*Task goal*: Transcribe the stretch of entries below from the line with "[HSE06] Ge3STe2 [P1], neutral" through the line with "[MACE-MPA-0 (machine-learned potential)]", exactly and with both ends included; leave out all other lines.

===== Data supplied

Simulation summary

[GGA-PBEsol] LaIr2SnGe [P4/nmm], Al substituting for Ge, 1 in 8: D(E) averaged from about 0.4 eV below to about 0.4 eV above EF = 0.599 states/eV per atom
[HSEsol] Rb2Ag2SeTe [P-6m2, hexagonal], copper atom occupying a silver lattice site (next to 3 Te), sublattice concentration 1/8: computed maximum bandgap in the neighbourhood of the Fermi energy = 0.699 eV, computed electronic gap between occupied and empty levels = 0.699 eV
[GGA-PBEsol] CaCd2TeO6 [R3, rhombohedral]: B0 = 124 GPa
[GGA-PBEsol] MgNiSi3 [C2/m, monoclinic], iron atom occupying a nickel lattice site, sublattice concentration 1/10: D(E) averaged from about 0.4 eV below to about 0.4 eV above EF = 0.280 states/eV per atom
[GGA-PBEsol] BaCuAs(110) surface [I41md, tetragonal], 6.2 Å slab: VBM depth below vacuum = 3.1 eV
[r2SCAN+SOC] Sr3MgP [Pm-3m, cubic], antimony atom occupying a phosphorus lattice site, sublattice concentration 1/8: substitution energy = 1.1 eV
[r2SCAN+SOC] Ti6PdBi [Pm-3], Ge substituting for Bi, 1 in 4: D(E) averaged from about 0.4 eV below to about 0.4 eV above EF = 1.039 states/eV per atom
[HSE06] Cs2MgI4(100) surface [I4/mmm, tetragonal], 11.6 Å slab: E_vac − E_CBM = 2.3 eV
[SevenNet-l3i5 (machine-learned potential)] ScHfTi2Sb2 [I4mm, tetragonal]: lowest ω_opt(Γ) (< 0 if imaginary) = 79.19 cm⁻¹
[r2SCAN+D4] In3AlAs3Sb [Pmm2, orthorhombic], neutral aluminum-on-antimony antisite defect, relative to the pure elements, supercell of 32 atoms: ΔEf = 2.6 eV
[r²SCAN] SrCoSi(100) surface [P4/nmm, tetragonal], 3.9 Å slab: D(E) averaged from about 0.2 eV below to about 0.2 eV above EF = 0.676 states/eV per atom
[BLYP] BaRu2As2, (101) film, about 8 Å thick (on the ordered crystal's own axes), with Sb for the outermost As: vacuum work function = 4.1 eV
[r2SCAN+D3(BJ)] CaSe2O5 [C2/c, monoclinic]: cell volume per atom = 15 Å3/atom [lab value: CaSe2O5 (Pbca): volume = 14.98 Å³/atom (diffraction)]
[HSE06] Ge3STe2 [P1], neutral Te vacancy (site 1 of 4), 48-atom cell, from the pure elements (remark: doubtful: it includes the strain energy of another functional's geometry): ΔEf = 1.0 eV
[MACE-MPA-0 (machine-learned potential)] Ti6C2O(001) surface [P42/mnm, tetragonal], 4.6 Å slab: specific surface energy = 2.8 J m⁻²
[r²SCAN] Fe3Ni2(001) surface [Pmna, orthorhombic], 11.3 Å slab: D(E) averaged from about 0.2 eV below to about 0.2 eV above EF = 0.686 states/eV per atom, spin polarization P close to the Fermi level = -61.74 %, max. atomic spin moment ms = 3.000 μB
[GGA-PBEsol] CoNi2 [C2/c]: formation energy per atom = 0.0 eV per atom
[GGA-PBEsol] Co2Ge, film, in (100) orientation,, ~7 Å thick, outermost Co replaced by Pt: vacuum work function = 4.9 eV
[HSE06] Ca2SnS3O [Pmc21] (remark: doubtful: the cell and its end members may not have kept one structure): Ca2SnO4–Ca2SnS4 mixing energy (Pbam endmembers as reference) = 185.4 meV per atom
[r²SCAN] Ni2SnSb [P-6m2]: D(E) averaged from about 0.2 eV below to about 0.2 eV above EF = 0.477 states/eV per atom, Fermi-surface average of vF = 6.772 10⁵ m/s
[GGA-PBEsol] Ag2Cu3In [Cm]: B0 = 121 GPa
[r2SCAN+rVV10] Ti2ZnAl3(10-10) surface [P63/mmc, hexagonal], 8.9 Å slab: specific surface energy = 1.9 J m⁻²
[BEEF-vdW] Nb3S4 [P63/m], N substituting for S (6-fold site), 1 in 16: D(E) averaged from about 0.4 eV below to about 0.4 eV above EF = 0.430 states/eV per atom
[MS1] TiNi4(110) surface [I4/m, tetragonal], 15.9 Å slab: vacuum work function = 4.3 eV
[LDA] SnGeSi4N8 [I-4, tetragonal], neutral germanium-on-silicon antisite defect, relative to the pure elements, supercell of 28 atoms (remark: doubtful: it includes the strain energy of another functional's geometry): ΔEf = 2.3 eV
[r2SCAN-L] infinite-layer CaCuO2, tin atom occupying a copper lattice site, x_Sn = 25%: D(E) averaged from about 0.4 eV below to about 0.4 eV above EF = 0.220 states/eV per atom
[GGA-PBEsol] stannite Cu2CdSnS4, silicon atom occupying a sulfur lattice site, sublattice concentration 1/16 (remark: doubtful: it includes the strain energy of another functional's geometry): substitution energy = 2.6 eV
[HSE06] Fe4Rh5Cu [P4/mmm, tetragonal] (remark: doubtful: it includes the strain energy of another functional's geometry): formation energy per atom = -0.5 eV per atom
[WC] CaWO4 [C2/c, monoclinic], antimony atom occupying a tungsten lattice site, sublattice concentration 1/4: net μ_spin per cell = 1 μB, max. atomic spin moment ms = 0.123 μB
[TM] Ta3Al, film, in (010) orientation,, thickness ≈ 10 Å, indices referred to the ordered cell, In substituted for the outermost Al: D(E) averaged from about 0.2 eV below to about 0.2 eV above EF = 0.956 states/eV per atom
[r²SCAN] RuCoAl2 [P4mm, tetragonal], gold atom occupying a cobalt lattice site (site 3 of 3), sublattice concentration 1/12: a-axis length = 2.934 Å, c-axis lattice parameter = 17.45 Å, mean distance between the dopant and its 8 nearest neighbours = 2.625 Å, ΔV/V (per-atom volumes) = 1.476 %
[r²SCAN] YAgSn(10-10) surface [P63mc, hexagonal], 8.1 Å slab: average nearest-neighbor distance = 2.905 Å, slab thickness between the outermost nuclei = 6.853 Å, shortest interatomic distance = 2.809 Å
Computed values

Ga₃PAs₂ in No. 8 (under uniaxial strain of +2.4% in the [001] direction, other dimensions fixed) was studied in SevenNet-l3i5 (machine-learned potential), where its E_strain equals 4.138 meV per atom and its uniaxial stress (tension positive) equals 2.426 GPa.
WMoO6 in P4cc was studied in GGA-PBEsol, where its formation energy equals -2.08 eV atom⁻¹.
Within PBE+D3(BJ), NbPCl in No. 187 (P = 3 GPa) is found to have a cell parameter a of 3.214 angstrom, a c of 23.48 angstrom, a density ρ of 5.038 g/cm3, a mean nearest-neighbour (NN) spacing of 2.483 angstrom, a d_min(Nb–first shell) of 2.422 angstrom and a longest Nb bond length in the first coordination shell of 2.529 angstrom.
PdCu2AuSn2 in I4mm was studied in DFT-LDA, where its formation energy equals -0.21 eV atom⁻¹.
LiIrF₆ in No. 148 was studied in r²SCAN, where its magnetization M equals 0.25 μB/atom.
Within rev-vdW-DF2, Sc2InAl2N5 in R3m (R3m order with 12% unlike pairs) (remark: doubtful: it includes the strain energy of another functional's geometry) is found to have a formation energy of -1.27 eV atom⁻¹.
A 2D sheet of Ge₃S₄Se₂ was studied in GGA-PBEsol (remark: doubtful: the gap is so narrow that the bands may be crossed or inverted), where its calculated band gap equals 0.08 eV.
Within GGA-PBEsol, La₂Sb in No. 139 (+1.6% (001) biaxial strain) is found to have an out-of-plane strain normal to (001) of -1.004 %.
Within GGA-PBE, Co₃Cu₇Sb₃ in No. 173 is found to have a formation energy of 0.12 eV atom⁻¹.
Within GGA-PBE, MnCo7 in Cmm2 is found to have a cell parameter a of 4.967 angstrom, a unit cell dimension b of 8.204 angstrom, a c of 4.340 angstrom, a density ρ of 8.778 g/cm3, a mean nearest-neighbour (NN) spacing of 2.465 angstrom and a d_min(Mn–first shell) of 2.483 angstrom.
Within r²SCAN, ordered Zn₀.₅Cd₀.₅Ga₀.₅Al₁.₅O₄ in No. 160 (+1.5% (0001) biaxial strain) (remark: without LO-TO splitting) is found to have a highest phonon wavenumber at q = 0 (without LO–TO splitting) of 801 cm⁻¹.
ordered Mg₀.₅Cd₀.₂₅Zn₀.₂₅O in No. 123 was studied in MACE-MPA-0 (machine-learned potential), where its Hill shear modulus equals 68.67 GPa, its Young's modulus (Voigt–Reuss–Hill average) equals 178.0 GPa, its elastic stiffness constant C11 equals 221.7 GPa, its elastic stiffness constant C12 equals 110.4 GPa, its elastic stiffness constant C13 equals 108.0 GPa and its elastic stiffness constant C33 equals 215.3 GPa.
CoPdSn4 in P4/mmm was studied in MACE-MPA-0 (machine-learned potential), where its lowest optical phonon frequency at Γ (imaginary shown as negative) equals 62.34 cm⁻¹.
litharge (PbO) was studied in rVV10 (remark: without LO-TO splitting), where its highest phonon wavenumber at q = 0 (without LO–TO splitting) equals 387 cm⁻¹.
Within PET-MAD-S 1.6 (machine-learned potential), ordered Sn₂.₅Ge₁.₅Pb in No. 8 (remark: without LO-TO splitting) is found to have a highest phonon wavenumber at q = 0 (without LO–TO splitting) of 238 cm⁻¹.
Li4Cu2GeSb in P-4m2 (+1.2% biaxial strain in the (100) plane) was studied in GGA-PBE, where its density of electronic states g(E) within roughly 0.2 eV on either side of the Fermi level equals 0.215 states/eV per atom, its E_strain equals 1.612 meV per atom and its mean in-plane stress (negative in compression) equals 1.558 GPa.
Within GGA-PBEsol, Cd3In2Ge3C2 in P-6m2 (at 3 GPa) is found to have a density of electronic states g(E) within roughly 0.2 eV on either side of the Fermi level of 0.333 states/eV per atom.
Within MACE-MPA-0 (machine-learned potential), PdSe2 in Pbca (remark: doubtful: it includes the strain energy of another functional's geometry) is found to have a formation energy of -0.28 eV atom⁻¹.
SiGe11 in P3m1 was studied in PET-OMAD-S (machine-learned potential), where its V/N equals 22.5 Å³ per atom.
1T-TaSe₂ (-1% (0001) biaxial strain) was studied in PBE+D3(BJ) (remark: without LO-TO splitting), where its highest phonon wavenumber at q = 0 (without LO–TO splitting) equals 272 cm⁻¹.
Within PBE+D3(BJ), Zn₂PBr in No. 160 (+1% (0001) biaxial strain) is found to have a V/N of 23.7 Å³ per atom.
Within PBE+D3(BJ), TiSSe in No. 160 is found to have a V/N of 19.4 Å³ per atom.
Within GGA-PBEsol, BaAg₂In in No. 166 is found to have a density ρ of 6.960 g/cm3, a mean nearest-neighbour (NN) spacing of 2.935 angstrom, a cell parameter a of 4.788 angstrom, a c of 16.87 angstrom and an avg. NN distance at the In site (6 neighbors) of 2.809 angstrom.
Within GGA-PBE, LaIrIn₅ in No. 123 (+1.6% (001) biaxial strain) is found to have a V/N of 25.5 Å³ per atom.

==========

*Solution to the exercise*:
[HSE06] Ge3STe2 [P1], neutral Te vacancy (site 1 of 4), 48-atom cell, from the pure elements (remark: doubtful: it includes the strain energy of another functional's geometry): ΔEf = 1.0 eV
[MACE-MPA-0 (machine-learned potential)] Ti6C2O(001) surface [P42/mnm, tetragonal], 4.6 Å slab: specific surface energy = 2.8 J m⁻²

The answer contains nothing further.